1)What is $P(N_s = 1|N_t =1)$ for $0<s<t$?

2) Find the distribution of the time of the first point of the process, conditional on the event that exactly one point occurs in the interval [0,t]?

I know $P(N_t = 1)=e^{-\lambda t}(\lambda t)$. I was wondering based on the memoryless property for Poisson processes whether $P(N_s = 1|N_t =1)=e^{-\lambda t}(\lambda t)$ as well since the distribution of $(N_t,t>t_0)$ conditional on the process $(N_t,t\ge t_0)$ depends only on the value of $N_{t_0}$

Additionally, I am not sure about part 2), would this also be a Poisson process of rate $\lambda$?

Answer 1

Conditionally on $\{N_t=1\}$, the first jump is uniformly distributed inside $[0,\,t]$. The probability that it belongs to $[0,s]$ is the ratio of lengths: $$P(N_s = 1|N_t =1) = \frac{s}{t}.$$

The answer to the second question is already contained here.

Answer 2

I know $P(N_t = 1)=e^{-\lambda t}(\lambda t)$.

Yes.   Also written as $~\mathsf P(N_{(0;t]} = 1)~=~e^{-\lambda t}(\lambda t)~$, where $N_{(0;t]}$ is the count of point-events in the interval $(0;t]$.
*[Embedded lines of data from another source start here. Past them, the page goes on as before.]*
Computed values

## K5AgSe3 [P-62m]
PBEsol results
remark: doubtful
hole mass (harmonic mean over directions): 4.041 m_e

## orthorhombic Ga4P3As [Amm2, No. 38], at 3 GPa
r2SCAN results
hole mass (harmonic mean over directions): 0.210 m_e

## cubic Li2O (lithium oxide) [Fm-3m, No. 225]
r2SCAN+D3(BJ) results
hole mass (harmonic mean over directions): 1.380 m_e

## Pb3ZrTi2O9 [Pm], -1% uniaxial strain along [010]
PBEsol results
remark: doubtful
hole mass (harmonic mean over directions): 0.514 m_e

## cubic calcium zirconate
r2SCAN results
remark: doubtful
hole mass (harmonic mean over directions): 1.289 m_e

## rhombohedral SnGeSeTe [R3m, No. 160], +1.12% shear strain between [0001] and [1-100]
PBEsol results
remark: doubtful
hole mass (harmonic mean over directions): 0.158 m_e

## monoclinic Cd3STe2 [Cm, No. 8], +2.4% biaxial strain in the (001) plane
r2SCAN+rVV10 results
hole mass (harmonic mean over directions): 0.226 m_e

## ilmenite cadmium titanate
PBEsol results
remark: doubtful
hole mass (harmonic mean over directions): 1.388 m_e

## ScSb3Se2Te4 [R3m]
LDA results
remark: doubtful: the gap is so narrow that the bands may be inverted
hole mass (harmonic mean over directions): 0.170 m_e

## cubic AlGe2TaO6 [Fm-3m, No. 225]
mBJ results
hole mass (harmonic mean over directions): 0.513 m_e

## HfSnGe2O8 [Cmmm]
PBE results
hole mass (harmonic mean over directions): 1.627 m_e

## tetragonal CsScCl4 [P4_2/nmc, No. 137], +2% biaxial strain in the (001) plane, other dimensions held
PBEsol results
hole mass (harmonic mean over directions): 2.144 m_e

## rhombohedral LuAlO3 (LuAP) [R3c, No. 161], +1.6% biaxial strain in the (0001) plane
LAK results
hole mass (harmonic mean over directions): 0.918 m_e
mean in-plane stress, positive in tension: 7.892 GPa

## monoclinic Mg2CdHgTe4 [Cm, No. 8], +0.75% biaxial strain in the (001) plane
mBJ results
hole mass (harmonic mean over directions): 0.374 m_e

## rhombohedral SrMgOS [R3m, No. 160], at 12 GPa
PBEsol results
hole mass (harmonic mean over directions): 0.609 m_e

## CaFCl [P63/mmc], +1.5% uniaxial strain along [1-100], other dimensions held
PBE results
hole mass (harmonic mean over directions): 1.429 m_e
energy relative to the unstrained cell: 1.145 meV/atom
uniaxial stress, positive in tension: 1.308 GPa

## perovskite cesium cadmium fluoride, -2.4% biaxial strain in the (001) plane, other dimensions held
LDA results
remark: doubtful
hole mass (harmonic mean over directions): 0.876 m_e

## orthorhombic InAl3As3Sb [Ima2, No. 46]
PBE+D3(BJ) results
hole mass (harmonic mean over directions): 0.205 m_e

## rhombohedral MgSiN2 (magnesium silicon nitride) [R3m, No. 160]
AM05 results
remark: doubtful
hole mass (harmonic mean over directions): 0.853 m_e

## Ga3AlO6 [Cm], +4.5% shear strain between [100] and [010]
PBEsol results
hole mass (harmonic mean over directions): 2.961 m_e
energy relative to the unstrained cell: 6.031 meV/atom
shear stress: 4.191 GPa

## LaSb5O12 [R-3m], -2.4% biaxial strain in the (0001) plane
PBEsol results
remark: doubtful
hole mass (harmonic mean over directions): 1.486 m_e

## Y2Sc3InN6 [Cm], -1.2% biaxial strain in the (001) plane
PBE results
hole mass (harmonic mean over directions): 0.394 m_e
energy relative to the unstrained cell: 4.694 meV/atom
mean in-plane stress, positive in tension: -4.779 GPa

## Ba2TiSnO6 [Amm2], +1% uniaxial strain along [001]
r2SCAN results
remark: doubtful
hole mass (harmonic mean over directions): 1.178 m_e

## Zn2SSe [P3m1], -0.5% biaxial strain in the (0001) plane
PBE+U results
hole mass (harmonic mean over directions): 0.361 m_e
energy relative to the unstrained cell: 0.454 meV/atom
mean in-plane stress, positive in tension: -0.662 GPa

DFT results

[r²SCAN+U+rVV10] calcium vanadium bromide (Ca3VBr8) (R-3m): minimum vanadium–bromine bond distance d_min = 2.69 Å, minimum calcium–bromine bond distance d_min = 2.85 Å
[r2SCAN] AmSb3O9 (Cmcm): Am 6d orbital occupancy per atom = 1.0, VBM-referenced center of mass of the occupied Am 6d partial DOS = -3.85 eV, Am 5f orbital occupancy per atom = 6.2, VBM-referenced center of mass of the occupied Am 5f partial DOS = -0.42 eV, Sb 5s orbital occupancy per atom = 0.7, VBM-referenced center of mass of the occupied Sb 5s partial DOS = -9.14 eV
[r2SCAN] Y6Rh2Ga intermetallic (Immm): imaginary dielectric function ε2 (interband only) at 3 eV = 11, imaginary dielectric function ε2 (interband only) at 5 eV = 6.1
[r²SCAN+rVV10] MgZnInBr5 (C2/c): main component Vzz of the EFG tensor at Mg = -1.23 ×10²¹ V/m², EFG asymmetry parameter η at the Mg site = 0.44, unsigned quadrupole coupling constant (QCC) of Mg = 5.94 MHz, max. NQR freq. (Mg) = 1.72 MHz, main component Vzz of the EFG tensor at Zn = -1.28 ×10²¹ V/m², EFG asymmetry parameter η at the Zn site = 0.16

DFT results

Sc4InN5 (space group R-3m), +1.6% biaxial strain in the (0001) plane by PET-MAD-S 1.6+D3(BJ) (machine-learned potential) => cell volume per atom 12 A^3/atom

I was wondering based on the memoryless property for Poisson processes whether $P(N_s = 1|N_t =1)=e^{-\lambda t}(\lambda t)$ as well since the distribution of $(N_t,t>t_0)$ conditional on the process $(N_t,t\ge t_0)$ depends only on the value of $N_{t_0}$

No.   Not in the slightest.

However, $~\mathsf P(N_{(0;s]}=1)~=~ e^{-\lambda s}\lambda s~$ and $~\mathsf P(N_{(s;t]}=0)~=~e^{-\lambda(t-s)}~$, because the counts of events in an interval depends only on the length of the interval (which is what you were thinking of).

Also the counts of Poisson point-events in disjoint intervals are independent.

Use that and the definition of conditional probability.

$$\mathsf P(N_{(0;s]}=1\mid N_{(0;t]}=1) ~=~\dfrac{\mathsf P(N_{(0;s]}=1, N_{(s;t]}=0)}{\mathsf P(N_{(0;t]}=1)}$$

This, as NCh spoils, simplifies into a nice result.